Paul Rubens GUCAI Review Classical Art Chinese Painting Pigments
GUCAI Classical Art line is one of the more recent additions (late 2021) to Paul Ruben's massive and ever growing art supply catalog. Over the past 5 years they've released many art products including gum arabic based watercolors in both pro or student grade, mediums/additives, inks, papers, pastels, markers, oil paints and now Gucai. This product line is advertised as Chinese Painting Pigments, a type of water-soluble paint similar to watercolor. These have a traditional Chinese formula incorporating historical characteristics such as opacity, chalk, fugitive plant and mineral pigments and an animal gelatin binder (hide or fish glue) meant to be used for Chinese brush painting techniques on surfaces like rice paper (or Xuan paper, a bark and rice straw blend, or other bark based thin, flexible papers like mulberry).

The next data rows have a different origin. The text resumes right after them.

With MS2, we obtain for the AlN(10-10) surface (13.6 Å thick film) an ionization potential of 5.71 eV. When AlN (P63mc) is measured, the ionisation energy is 9.5 eV (air-exposed epitaxial film, unchanged after sputter and anneal, synchrotron ARUPS).
With LDA, we obtain for a free-standing 2D crystal of Bi2Te3 in R-3m (3-layer-thick film) an ionization potential of 5.14 eV. Experimentally, Bi2Te3 (R-3m) has an ionisation energy of 5.3 eV (photoemission threshold).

Computed values

Formula	Space group	Method	mh* (harmonic average over directions) [m0]
InAl3GaBP6	Cm	r2SCAN-L	0.326
SiGe3S4	C2	r2SCAN+D3(BJ)	0.280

Calculated properties

a-InGaZnO₄ (cooling rate 270 K/ps), Zn atom (bonded to 4 O; 2.91 Å from the defect) at interstitial H (charge +1; as a hydroxyl; nearest metals Ga at 2.4 Å, Zn at 2.4 Å, Zn at 2.6 Å, Zn at 2.9 Å and Zn at 3.2 Å) by r²SCAN (remark: such values missed their lab check; a learned potential made the glass) -> ⁶⁷Zn NMR quadrupolar coupling parameter C_Q -24.1 MHz, quadrupolar asymmetry parameter ηQ 0.24
(101)-oriented α-cristobalite SiO₂ whose surface, originally holding 4.9 F/nm², has lost 2.5 O/nm² and gained 2 F for every O lost, 1.63 nm² cell by r2SCAN+rVV10 -> number of cleaved back bonds in the supercell 0.0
First-principles data

We ran r²SCAN on HfNiP [Pnma] and found that its states at the Fermi level per eV per atom of its element (Hf 5d) is 0.67, its states at the Fermi level per eV per atom of its element (Ni 3d) is 0.44 and its states at the Fermi level per eV per atom of its element (P 3p) is 0.10. We ran r²SCAN on InZrAg2 [Fm-3m] and found that its electrons per atom (filled shells, Ag 4d) is 9.7, its band centre from the Fermi level (filled shells, Ag 4d) is -5.80 eV, its electrons per atom (filled shells, Zr 4d) is 3.2, its band centre from the Fermi level (filled shells, Zr 4d) is -2.46 eV, its electrons per atom (filled shells, In 5s) is 1.2 and its band centre from the Fermi level (filled shells, In 5s) is -6.79 eV.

Calculated properties

Ag2TcBr6 (space group R-3), sheet, 1 layer
functional: MS-B86bl
remark: doubtful: it includes the strain energy of another functional's geometry
E_f: -0.2 eV per atom

Ag₂AuVSe₄ (space group P4̄2m)
functional: HSE
E_f: -0.4 eV per atom

Nb₂SnO₆ (space group C2/m)
functional: r²SCAN
E_f: -2.6 eV per atom

Heusler Rh2CuSn (space group Fm-3m)
functional: DFT-LDA
remark: doubtful: it includes the strain energy of another functional's geometry
E_f: -0.3 eV per atom

CsNa₂TaS₄ (space group I4̄2m)
functional: GGA-PBEsol
E_f: -1.2 eV per atom

Mo₃W₃Ir₄Ni₂ (space group Imm2)
functional: BEEF-vdW
remark: doubtful: it includes the strain energy of another functional's geometry
E_f: 0.0 eV per atom

Pd₄Ni₅ (space group I4/mmm)
functional: HSE
remark: doubtful: it includes the strain energy of another functional's geometry
E_f: -0.2 eV per atom

C54-titanium disilicide
functional: GGA-PBEsol
E_f: -0.7 eV per atom
measured: formation enthalpy = -171 kJ/mol (solute-solvent drop calorimetry)

PtNi₂CuAl₂ (space group P4mm)
functional: WC
remark: doubtful: it includes the strain energy of another functional's geometry
E_f: -0.4 eV per atom

Ca₃PBrCl₂ (space group P4/mmm)
functional: vdW-DF2
E_f: -2.3 eV per atom

Au₅Sn₂Sb₂ (space group C2/m)
functional: N12
remark: doubtful: it includes the strain energy of another functional's geometry
E_f: 0.0 eV per atom

In₃GaP₃Sb (space group Amm2)
functional: mBEEF
remark: doubtful: it includes the strain energy of another functional's geometry
E_f: -0.3 eV per atom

First-principles data

ZrSnSSe3 (space group P3m1), +1.2% biaxial strain in the (0001) plane by r2SCAN+D3(BJ) -> calculated band gap Eg 0.85 eV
Computed values

We ran PBE on a Cd substitutional on In in Sc3InN4 (#47) (1 in 4) (remark: doubtful) and found that its net magnetic moment of the simulation cell (spin only) is 0.275 μB and its highest spin magnetic moment among all atomic sites is 0.032 μB.

We ran r2SCAN+D3(BJ)-ATM on a Se substitutional on Cl in SrBiO2Cl (#63) (16.7% Se) and found that its net magnetic moment of the simulation cell (spin only) is 1 μB and its highest spin magnetic moment among all atomic sites is 0.519 μB.

We ran r2SCAN on a neutral F interstitial defect in InGaAl2O6 (#1) (30-atom cell) and found that its net magnetic moment of the simulation cell (spin only) is 1 μB and its highest spin magnetic moment among all atomic sites is 0.516 μB.

When a neutral Cr vacancy (site 2 of 3) in ZnCr2O2Se2 (Cm) (28-atom cell) is calculated with PBEsol (remark: doubtful: the moment doesn't fit the electron count, so bands are partly filled on this k-mesh), the net magnetic moment of the simulation cell (spin only) is 18.54 μB and the highest spin magnetic moment among all atomic sites is 2.326 μB.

The pearlescent pan set is made differently than the non-mica tube colors (supposedly with gum arabic instead of animal glue). The Gucai (a gansai-like xl size pan) pearlescent colors match Paul Rubens other pearlescent (smaller half pan sets), but they do not perform as well. About 1/3 of the Gucai pearlescent colors were excessively powdery, clumping, gritty, streaky and impossible to create a solid flat wash with.
Excess water and palette mixing was required to help coax the Gucai pearlescents into a somewhat smooth wash, but then it was too transparent. I also wasted too much pigment (Gucai stuck to my brushes bristles, refusing to flow off into the water).

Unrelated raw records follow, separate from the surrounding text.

decomposition of adsorbed RhCl(CO)$_2$ to adsorbed RhCl(CO) and adsorbed CO on Rh(111) with 6.0 preadsorbed H atoms per nm², simulation cell of 1.01 nm² in the surface plane
functional: r²SCAN+rVV10//rev-vdW-DF2
remark: the same calculation in rev-vdW-DF2 missed its lab check on clean surfaces' barriers; the saddle has no imaginary mode on a rigid slab; the saddle is mainly another motion than the bond's breaking; the slab's lower magnetic state isn't used
activation barrier from the adsorbed reactant: 0.15 eV
energy of the transition state relative to the gas-phase reactant: -3.75 eV
energy of the transition state less that on the clean surface, both relative to the gas: 0.07 eV

amorphous mixed oxide of indium, gallium and zinc in the atomic proportions 3:1:2, Zn atom (bonded to 4 O; 2.86 Å from the defect) at an O vacancy (charge +2; the missing O was bonded to 1 In and 2 Zn; nearest metals Zn at 2.2 Å, In at 2.6 Å, Zn at 2.9 Å, Zn at 3.2 Å and In at 3.2 Å)
functional: HSE06 on r²SCAN geometries
remark: such values missed their lab check; a learned potential made the glass
quadrupole coupling C_Q of ⁶⁷Zn: -22.2 MHz

H$_3$PO$_4$-assisted aqueous reaction Si(NHSiH$_3$)$_2$(OH)-OSiH$_3$ + H2O (Si–O cleavage, Si oxynitride cluster model), 3 additional explicit water molecules, 1 M etchant, associative mechanism
functional: LC-ωPBE-D3(BJ)/SMD//B3LYP-D4
remark: this method missed its lab check
Gibbs energy barrier at 25 °C (largest rise from the reactants or any minimum reached first): 65.8 kJ/mol
log10 of the Eyring rate per bond in s⁻¹ (25 °C, 1 mol/L of etchant): 1.3

amorphous form of InGaZnO$_4$, O atom (bonded to 2 In, 1 Ga and 1 Zn; 3.74 Å from the defect) at an O vacancy (charge +2; the missing O was bonded to 1 In, 1 Ga and 1 Zn; nearest metals In at 2.1 Å, Ga at 2.3 Å, Zn at 2.4 Å, In at 3.0 Å and In at 3.4 Å)
functional: r2SCAN
remark: such values missed their lab check; a learned potential made the glass
quadrupole coupling C_Q of ¹⁷O: -2.20 MHz
field-gradient asymmetry η: 0.80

HSE06 predicts that a (010) film of Ca2VO4 (about 14 Å thick (on the ordered crystal's own axes), with Pb for the outermost Ca) (remark: doubtful) has an electron affinity χ of 3.6 eV.

SOGGA gives the (100) face of ordered Hg₀.₈Zn₀.₂S (I4̄m2) (6.1 Å slab) an electron affinity χ of 4.5 eV.

mBEEF predicts that the (001) face of LiInSi₂O₆ (C2/c) (10.1 Å slab) has an electron affinity χ of 4.2 eV.

r2SCAN+D3(BJ) gives an isolated sheet of Bi₂O₂ClBr (P4mm) (1-layer) an electron affinity χ of 4.6 eV.

HISS gives the (100) surface of Cs2TeCl4Br2 (I4/mmm) (7.5 Å film) an electron affinity χ of 3.4 eV.

LDA gives the (112̄0) face of wurtzite aluminium phosphide (P6₃mc) (15.4 Å slab) an electron affinity χ of 4.0 eV.

HSE06 gives the (100) face of Rb₄GaI₅ (I4) (11.2 Å slab) an electron affinity χ of 1.3 eV.

vdW-DF3-opt2 predicts that the (100) face of BaSnNb₂O₈ (C2/m) (13.5 Å slab) has an electron affinity χ of 4.7 eV.

LDA+U predicts that an isolated sheet of PuI₃ (plutonium triiodide) (Cmcm) (1-layer) has an electron affinity χ of 5.1 eV.

LAK predicts that the (110) face of pyrite-type zinc peroxide (8.6 Å slab) has an electron affinity χ of 3.8 eV.

r2SCAN+D3(BJ)-ATM predicts that an isolated sheet of Na₂ZrCl₆ (sodium zirconium chloride) (R3̄) (3-layer slab) has an electron affinity χ of 4.3 eV.

HSE06 gives the (010) surface of MgCdS2 (Cm) (4.1 Å film) an electron affinity χ of 3.2 eV.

If you're considering the Gucai pearlescent set, I recommend the half pan set in the metal tin instead (much smoother paint, better coverage, easier re-wet).
The non-mica tube set may not yet be available on Amazon. Until then all Paul Rubens products can be purchased from the company directly in the Official Paul Rubens shop on Ali Express (like an ebay or etsy shop).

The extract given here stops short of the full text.